[Excerpt provided]
Diaries, the original social media: How our obsession with documenting (and sharing) our own lives is nothing new

“Twitter is known for three things. It’s known for the Arab Spring, it’s known for Justin Bieber, and it’s known for narcissism.”

If you’ve ever kept a diary, chances are you probably considered that document private. As in,

But that wasn’t always the case when it came to personal journals. At least, not according to Lee Humphreys, a communications and media researcher at Cornell.

Humphreys led a conversation this week with Microsoft Research’s Social Media Collective on historicizing social media practices. Humphreys argues that, through journals and diaries, people have been recounting their daily activities and reflecting on them for much longer than Twitter and other social media platforms have been around.

But through her research, Humphreys found that it’s only been in the last hundred years that journalling has come to be considered a private practice. In the late 19th century, she says visiting friends and relatives would gather together and read each others diaries as a way of keeping up to date and sharing their lives. Journals were also kept in early American towns to mark and record important events: weddings, births, deaths and other events of community-wide importance.

“You don’t get a real sense of personal, individual self until the end of the 19th century,” Humphreys told the Cornell Chronicle in 2010, “so it makes perfect sense that diaries or journals prior to that time were much more social in nature.”

At Humphreys’ talk on Tuesday, some suggested that the advent of Freudian psychology — or perhaps the mass popularization of the novel — had contributed to this inward turn by America’s diarists. As the profession of journalism began to rise at the beginning of the 20th century, the independent writer was becoming increasingly self-reflective, creating the expectation of privacy that we were familiar with prior to the arrival of the Internet. But Humphrey is arguing that before we had a mass media, there was a system of personal writing that looked like a slower, more loosely networked version of Twitter.
[/Excerpt provided]
What to do
[1] Decide whether each statement below agrees with the text about diaries, answering yes or no and quoting the words that settle it.
(a) Lee Humphreys does research in communications and media at Cornell.
(b) According to what Humphreys found, journalling has been considered a private practice for several centuries.
(c) Humphreys' talk took place on a Thursday.
[2] Answer these questions using the text about diaries.
(a) For which three things is Twitter known, according to the opening quotation?
(b) What events of community-wide importance does the text name as being recorded in the journals of early American towns?
(c) To which publication did Humphreys speak in 2010?
[Data excerpt]
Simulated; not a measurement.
{"formula": "MgCd7Te8", "space_group": "F-43m", "property": "Raman spectrum", "method": {"name": "harmonic modes at Γ, from force constants by displacements in r²SCAN+rVV10, and Born charges and Raman tensors by perturbation theory in r²SCAN, with Placzek's formula for a powder's areas at 532 nm and 300 K, off resonance", "program": "The DFT code, with our own scripts for the modes, their symmetries and their areas", "known_error": "In our tests on 40 insulators, half of 110 measured Raman lines were met within 1.4%, and nine in ten within 7%; the line of largest area was the one that is measured strongest in 8 of 10 crystals (whose spectra we took from memory), and no efficiency was set against a measured one."}, "notes": ["Strongest means of largest area. Widths aren't calculated, and a narrow line may stand taller.", "Only a few kinds of bond are examined in naming a mode's motion, so it may also stretch others.", "The values leave out spin–orbit coupling.", "The remaining notes are on the crystal's structure and ground state.", "The gap in r²SCAN+rVV10 is typically 20 to 30% too narrow, by our tests.", "With spin–orbit coupling a gap in r²SCAN+rVV10 is usually too narrow, so it needn't be nearer the real one than the gap without."], "caution": "Some of these results are doubtful; see the notes after them.", "structure": {"cell": {"a": 13.013}, "sites": [["Mg", "4a", 0, 0, 0], ["Cd", "4b", 0.5, 0.5, 0.5], ["Cd", "24g", 0.0007, 0.25, 0.25], ["Te", "16e", 0.1236, 0.1236, 0.1236], ["Te", "16e", 0.625, 0.625, 0.625]], "relaxed_in": "r²SCAN+rVV10", "starting_structure": "an ordered model of a disordered alloy, made by putting other elements into a structure from the Materials Project or the Crystallography Open Database and relaxing it with the learned potential PET-OMat"}, "values": {"lines_allowed_by_symmetry": 14, "strongest_line_cm-1": 141, "strongest_line_percent_of_area": 49, "strongest_line_efficiency_1e-9_per_cm_per_sr": 92, "total_efficiency_1e-9_per_cm_per_sr": 190, "lines": [{"frequency_cm-1": 27, "symmetry": "E", "area_percent_of_strongest": null, "kinetic_energy_and_motion": "Cd 53%, Te 47%"}, {"frequency_cm-1": 28, "symmetry": "T2", "area_percent_of_strongest": null, "kinetic_energy_and_motion": "Cd 50%, Te 49%"}, {"frequency_cm-1": 39, "symmetry": "T2", "area_percent_of_strongest": null, "kinetic_energy_and_motion": "Te 55%, Cd 38%"}, {"frequency_cm-1": 106, "symmetry": "A1", "area_percent_of_strongest": "<1", "kinetic_energy_and_motion": "Cd 61%, Te 39%"}, {"frequency_cm-1": 111, "symmetry": "T2", "area_percent_of_strongest": 33, "kinetic_energy_and_motion": "Cd 51%, Te 48%"}, {"frequency_cm-1": 128, "symmetry": "A1", "area_percent_of_strongest": 10, "kinetic_energy_and_motion": "Te 99%"}, {"frequency_cm-1": 130, "symmetry": "E", "area_percent_of_strongest": 4, "kinetic_energy_and_motion": "Te 100%"}, {"frequency_cm-1": 133, "symmetry": "T2", "area_percent_of_strongest": 33, "kinetic_energy_and_motion": "Cd 84%, Te 16%; stretches Cd–Te"}, {"frequency_cm-1": 141, "symmetry": "T2", "area_percent_of_strongest": 100, "kinetic_energy_and_motion": "Cd 51%, Te 49%; stretches Cd–Te"}, {"frequency_cm-1": 143, "symmetry": "E", "area_percent_of_strongest": 3, "kinetic_energy_and_motion": "Te 54%, Cd 46%; stretches Cd–Te"}, {"frequency_cm-1": 145, "symmetry": "A1", "area_percent_of_strongest": 8, "kinetic_energy_and_motion": "Te 62%, Cd 38%; stretches Cd–Te"}, {"frequency_cm-1": 146, "symmetry": "T2", "area_percent_of_strongest": 12, "kinetic_energy_and_motion": "Te 57%, Cd 43%; stretches Cd–Te"}, {"frequency_cm-1": 148, "symmetry": "T2", "area_percent_of_strongest": "<1", "kinetic_energy_and_motion": "Te 60%, Cd 40%; stretches Cd–Te"}, {"frequency_cm-1": 251, "symmetry": "T2", "area_percent_of_strongest": 1, "kinetic_energy_and_motion": "Mg 89%; stretches Mg–Te"}], "optical_modes_by_where_symmetry_allows_them": {"Raman": "3A1 + 3E", "Raman and infrared": "8T2", "neither Raman nor infrared": "4T1"}, "mean_electronic_permittivity": 7.08}, "ground_state": {"method": "r²SCAN+rVV10", "program": "dft", "energy_above_hull_meV_per_atom": 1, "magnetic_order": "none"}, "notes_on_the_results": {"notes": ["Its lines under 50 cm⁻¹ aren't counted among the strongest, in the shares or in the efficiencies. They lie close to the laser's own line, and their areas go nearly as the inverse square of an unsure frequency. As calculated, and in percent of the strongest line above 50 cm⁻¹, those areas are 20 at 27, 38 at 28 and 432 at 39 cm⁻¹.", "With a least direct gap of only 1.37 eV in r²SCAN+rVV10, the Raman strengths are rough, and in our test a gap of 1.2 eV gave ZnO the wrong strongest line. They grow fast as a gap narrows, so any error in the gap shows in them, and a laser of 2.33 eV that is near the real gap, or above it, gives other strengths, by resonance.", "Polar modes are given at their transverse frequencies, with only the Raman area that is scattered within about 15 cm⁻¹ of those. Their longitudinal and oblique waves scatter at other frequencies, up to 256 cm⁻¹, and are left out of the lines, the total and the shares.", "A separate calculation of its harmonic spectrum, by frozen waves, found no imaginary mode at its own wavevectors.", "The remaining notes are on the crystal's structure and ground state.", "The ground state's band edges weren't searched for again with spin–orbit coupling, so its gap with that may be too wide."]}, "run_times": {"this_property": ["r²SCAN+rVV10 finite-difference Γ-point phonons with their ground state (16 atoms, 4×4×4 k-mesh): 10 min on 4 vCPUs (Intel Xeon 6975P-C).", "r²SCAN DFPT permittivity and Born charges with their ground state (16 atoms, 4×4×4 k-mesh, further k-points of its own for the field's response): 8.3 min on 4 vCPUs (Intel Xeon Platinum 8375C).", "r²SCAN DFPT Raman tensors and χ⁽²⁾ with their ground state (16 atoms, 3×3×3 k-mesh, 5×5×5 k-mesh for the density and further k-points of its own for the field's response): 16 min on 16 vCPUs (AMD EPYC).", "Together these used 5.5 vCPU-hours."]}}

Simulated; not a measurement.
{"formula": "CuInO2", "space_group": "P6_3/mmc", "property": "point defect", "of": {"defect": "N on O's site"}, "method": {"name": "r²SCAN supercell at one k-point, searched from several starting structures in PBEsol, corrected for its size, and set against HSE06's band edges", "program": "VASP 6.6.1, with our DFT code for the band edges and the permittivity, and pydefect 0.10.1 for the correction", "known_error": "Twenty-four acceptors' levels were 0.26 eV from measured ones on average, and mostly too deep, and localised holes were up to 0.8 eV too deep; formation energies were 0.5 eV off for Schottky and Frenkel pairs, nearly all in halides, and a like calculation of neutral oxygen vacancies was 0.8 eV off."}, "notes": ["Charges from +1 to −1 were calculated, in a supercell of 72 atoms whose images lie 9.9 Å apart. There, at one mean-value k-point, away from Γ, VASP relaxed eight defect structures with PBEsol, and then, with r²SCAN, the best at each charge that the defect held. A relaxation stops, often at its first step in the second functional, once it is predicted to gain under 4 meV more in the first or 8 meV in the second, and that gain is counted. One that runs out of steps may have up to 50 meV left. The size correction (after Kumagai and Oba) uses a static permittivity of 6.7 to 9.0 by axis.", "N₂ and O₂ are taken as no richer than at 1000 K and 1 bar, and all else is at 0 K.", "Only the nearest neighbours are listed, so longer bonds may be left out.", "The remaining notes are on the crystal's structure and ground state.", "r²SCAN binds monovalent Cu in oxides too weakly against divalent Cu and the metal, by about 0.1 eV for each Cu atom in our test against measurement. So it makes Cu₂O unstable against CuO and Cu, though the real one is stable.", "r²SCAN puts Cu's and Ag's filled d levels too high, so such a compound's gap is typically 0.8 to 1.5 eV too narrow, and can close."], "caution": "Some of these results are doubtful; see the notes after them.", "values": {"host_band_gap_eV": 1.68, "stable_charges": [0, -1], "further_charges_may_be_stable": true, "transition_levels": [{"charges": "0/-1", "above_valence_band_eV": 0.65, "below_conduction_band_eV": 1.04, "kind": "hole localised at the defect"}], "formation_energy_with_fermi_level_at_valence_band_top_eV": {"0": 3.76, "-1": 4.4}, "formation_energy_with_fermi_level_in_mid_gap_eV": 3.56, "growth_for_these_energies": {"favours_the_defect": "most", "chemical_potentials_from_elements_at_0_K_eV": {"N": -1.03, "O": -1.54}, "in_equilibrium_with": ["the phases into which the crystal would decompose, in its place", "elemental Cu", "N₂ gas at 1000 K and 1 bar", "solid CuO from the Materials Project"]}, "unpaired_electrons": {"0": 1, "-1": 0}}, "structure": {"cell": {"a": 3.307, "c": 11.545}, "sites": [["Cu", "2c", "1/3", "2/3", 0.25], ["In", "2a", 0, 0, 0], ["O", "4f", "1/3", "2/3", 0.0916]], "relaxed_in": "r²SCAN", "starting_structure": "a calculated one from the Open Quantum Materials Database"}, "ground_state": {"method": "r²SCAN", "program": "our DFT code", "energy_above_hull_meV_per_atom": 21, "magnetic_order": "none"}, "notes_on_the_results": {"notes": ["Aligned by the mean electrostatic potential, HSE06's valence-band top lies 0.79 eV below r²SCAN's, and its conduction-band bottom 0.20 eV above r²SCAN's, whose gap is 0.69 eV with the supercell's settings. Unless it is said below, a deep level stays put while those edges move, so its depth changes by that edge's shift.", "At the level (0/−1) the hole is localised on a single Cu (one with 1 N and 1 O neighbours). Its energy is taken from the orbital that it empties, in the distorted cell with that orbital filled, since r²SCAN would spread it out, and moves with the valence-band top from r²SCAN to HSE06. In our tests holes that spread this far over their neighbours came out 0.2 to 0.3 eV too deep in a cell of the usual size. It isn't known whether the defect can turn positive, since no starting structure put a second hole into the first one's distortion.", "At a charge of −1, it has 1 Cu at 1.80 Å and 3 In at 2.13 Å, where O had 1 Cu at 1.83 Å and 3 In at 2.18 Å. At a charge of 0 the defect has the localised hole. 33% of its orbital is on one Cu, with 36% in all on five more Cu, up to 5.7 Å away. The first Cu's bond to N, of 1.80 Å, shortens by 0.01 Å, and its bond to O, of 1.85 Å, hardly changes.", "These energies put the crystal 21 meV per atom above its competing phases of other formulas, which is within the functional's error, so it is taken as level with them, which narrows the chemical potentials' range or fixes them.", "The following capture's numbers are only for information, and aren't settled, since the carrier is loosely trapped, and in GaN such a one's emission came out 0.8 eV too low. At a charge of 0 the defect can capture an electron from the conduction-band bottom, which frees 1.04 eV. The atoms then move, by 0.9 amu^½ Å in mass-weighted distance, and give 0.20 eV to phonons, so the emission peaks at 0.83 eV. Of that relaxation, 0.14 eV is the correction for the cell's size, mostly for the ions' polarisation beyond it. The motion and its forces are only those within the cell. They relax too little within the cell for the phonons' energy to be told from noise, but by a classical estimate the band is 0.24 eV wide at half its height at 300 K. As it came, that energy is 71 meV, for a Huang–Rhys factor of 2.9, which is only for information. The two states' parabolas cross 0.85 eV up, which is the classical barrier to capture without light. Any error in HSE06's gap passes into these energies."]}, "run_times": {"this_property": ["Our DFT code, r²SCAN single point (8 atoms, 98 k-points): 5 s on 4 vCPUs (AMD EPYC).", "Our DFT code, HSE06 single point with band energies (8 atoms, 192 k-points, bands at 2 k-points): 37 s on 16 vCPUs (AMD EPYC).", "Our DFT code, r²SCAN single point with band energies (8 atoms, 243 k-points, bands at 4 k-points): 5 s on 4 vCPUs (AMD EPYC).", "Our DFT code, r²SCAN DFPT Γ-point phonons, permittivity and Born charges with their ground state (8 atoms, 300 k-points, further k-points of its own for the field's response): 36 s on 16 vCPUs (AMD EPYC).", "pydefect, finite-size charge corrections, 11 runs: 2 to 3 s each on 4 vCPUs (Intel Xeon), summing to 24 s.", "Its runs, timed or not, include those on the perfect crystal, and any on an element, but not those behind its hull of competing phases."]}}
[/Data excerpt]
Results of the tasks
[1]
(a) Yes: "a communications and media researcher at Cornell"
(b) No: "it’s only been in the last hundred years that journalling has come to be considered a private practice"
(c) No: "At Humphreys’ talk on Tuesday"

[2]
(a) The Arab Spring, Justin Bieber and narcissism.
(b) Weddings, births and deaths.
(c) The Cornell Chronicle.